String comparison macro

String comparison macro

This macro lets you compare a series of strings and it will tell you which one matches the first string the best. The approach I invented is "the sum of the squares of the differences of the frequencies of each 'letter frequency' in each string being compared." It's pretty cool. Of course, there are many ways to say what it "means" to compare two different strings for approximate equality. This method suits me just fine. I couldn't find a decent algorithm to perform this task anywhere on the internet in any language so I had to invent it. Feedback is welcome. Try it out on some examples:

Rain Spain Mainly Plain
Thwreen Two Three Twenty

As the second example above shows, it can be used as a sort of spell checker. This is important for me. I will use this macro often in conjunction with my OCR macro. Yup, I wrote a macro that performs OCR. I may upload that one also.

This macro uses an interesting collection of actions and Unix commands: tr, sed, sort, awk, gsub, for, printf and Search Variable with a calculation value. So there's a lot of educational value to this macro.

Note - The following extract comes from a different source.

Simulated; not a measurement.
{"formula": "MgIn3Sn4", "space_group": "P4/mmm", "property": "orbital make-up of the electronic states", "method": {"name": "r²SCAN, with Löwdin's projections of the states", "program": "our DFT code", "known_error": "In our tests on 61 crystals, our DFT code and VASP agreed within 0.05 eV on a centre and 1 point on a share nine times in ten, but another choice of orbitals often changes a share by 10 to 60% of itself, and typically moves a centre by 0.1 eV, or by 0.3 for an early metal's d and 0.7 for a metal's p."}, "notes": ["Our DFT code projects the states on free atoms' orbitals, made orthogonal by Löwdin's method, and our own script averages over energy, so counts and shares are approximate.", "A shell's centre is the mean energy of the middle 80% of its filled states, over all its element's atoms, and its marks are the means around their 10% and 90% points. Its count includes its share of the bonds, so a formally empty shell has one too.", "Energies are from the Fermi level, and states are counted down to −17 eV. A shell may have gaps between its marks, so its centre is a mean and needn't be a level. Weight in a distant band can pull a mark far out, and the centre too.", "Densities of states are of both spins, and are converged to about 5%, except beside narrow peaks and in dips. Those at the Fermi level are averaged over about 0.1 eV, so beside a steep edge they take in its tail.", "The rest of the states lies in shells that aren't named, such as most elements' outer s, or in no orbital, as between the atoms. Most metals' empty p shells aren't projected on, so their neighbours' counts and shares take in part of that weight.", "These states are calculated without spin–orbit coupling, which would split In 5p and Sn 5p.", "The remaining notes are on the crystal's structure and ground state.", "r²SCAN puts grey tin, the reference for Sn, about 0.1 eV per atom too far below white tin, the metal (against the real difference in Mehl et al., arXiv:2010.07168). So a metal's formation energy can be about 0.1 eV too high for each Sn atom, as our fit to measured intermetallics also finds, with a wide scatter. That changes its energy above the hull only where elemental Sn is a competing phase."], "structure": {"cell": {"a": 3.43, "c": 17.693}, "sites": [["Mg", "1a", 0, 0, 0], ["In", "1b", 0, 0, 0.5], ["In", "2g", 0, 0, 0.2441], ["Sn", "2h", 0.5, 0.5, 0.1138], ["Sn", "2h", 0.5, 0.5, 0.3728]], "relaxed_in": "r²SCAN", "starting_structure": "a calculated one from the Alexandria database"}, "values": {"filled_shells": {"In 5s": {"electrons_per_atom": 1.4, "centre_eV": -4.32, "lower_mark_eV": -8.5, "upper_mark_eV": -0.9}, "In 5p": {"electrons_per_atom": 1.6, "centre_eV": -4.22, "lower_mark_eV": -9.1, "upper_mark_eV": -0.7}, "Sn 5s": {"electrons_per_atom": 1.6, "centre_eV": -6.63, "lower_mark_eV": -9.6, "upper_mark_eV": -2.0}, "Sn 5p": {"electrons_per_atom": 2.5, "centre_eV": -3.01, "lower_mark_eV": -7.3, "upper_mark_eV": -0.5}}, "states_at_the_fermi_level_per_eV_per_atom": 0.44, "mean_states_per_eV_per_atom_in_ranges_from_the_fermi_level": {"−1.5 to 0 eV": 0.45, "−0.3 to 0 eV": 0.47, "0 to 0.3 eV": 0.43, "0 to 1.5 eV": 0.47}, "shares_at_the_fermi_level_percent": {"Sn 5p": 53, "In 5p": 19, "In 5s": 13, "Sn 5s": 8, "the rest": 7}, "states_at_the_fermi_level_per_eV_per_atom_of_its_element": {"In 5s": 0.15, "In 5p": 0.22, "Sn 5s": 0.073, "Sn 5p": 0.47}}, "ground_state": {"method": "r²SCAN", "program": "our DFT code", "energy_above_hull_meV_per_atom": 119, "magnetic_order": "none"}, "notes_on_the_results": {"notes": ["Within 1.5 eV of the Fermi level the density of states, per eV and atom and averaged over about 0.1 eV, is highest (0.53) at the upper end of that range. Within 1.5 eV of the Fermi level it is lowest (0.41) at +0.05 eV."]}, "run_times": {"this_property": ["Our DFT code, r²SCAN single point with density of states (8 atoms, 300 k-points, 1,444-point k-mesh for the density of states): 15 s on 16 vCPUs (AMD EPYC)."]}}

Keyboard Maestro Actions.kmactions (13 KB)

5 Likes

All this looks quite impressive. I'm trying to test the action but I don't know where to start. I've created a new macro and added an action to set the clipboard content to the variable ApproximatorParameters, but obviously, this isn't enough/correct. Could you please point me into the right direction?

I’m sorry if it wasn’t clear. What you need to do is use the “Execute a Macro” action to call this macro, and pass to it some parameters. The first parameter is the string you want to find among the second (and third…) parameters. The clipboard isn’t involved. Just use a single action: “Execute a Macro” and pass the parameters with that action. The way to pass parameters is to click on the cogwheel on the upper right of the action. I would love to send an image to illustrate, but I’m totally new at these forums and I haven’t figured out how to do that yet.

I reread your instructions and found that they were actually very clear. Thank you! I’ve recorded a short movie:

This comparison macro is very interesting: I think that you it actually provides what we translators call Fuzzy Matching (for which normally the Levenshtein distance is used).

So you use this macro (action) to cycle thru a text and have all words displayed that don’t match a spelling list?

I’m glad you liked it. I don’t understand what Levenshtein distances are even though I did try reading about them last week. I invented this algorithm on my own because I need it to help make my OCR software work well. OCR frequently makes mistakes and by calling this routine against a known list of options I can figure out which option the OCR text probably refers to. I might upload the OCR macro but haven’t decided yet. It only works for me with my fonts, but it may serve as a good example of the magic that can be done with the wonderful Find Image action. As for this string comparison macro, anyone is free to modify it as they see fit. For example, they could modify it to separate the strings as separate lines in a variable rather than separate words on a single line. Time for me to pack it in for today.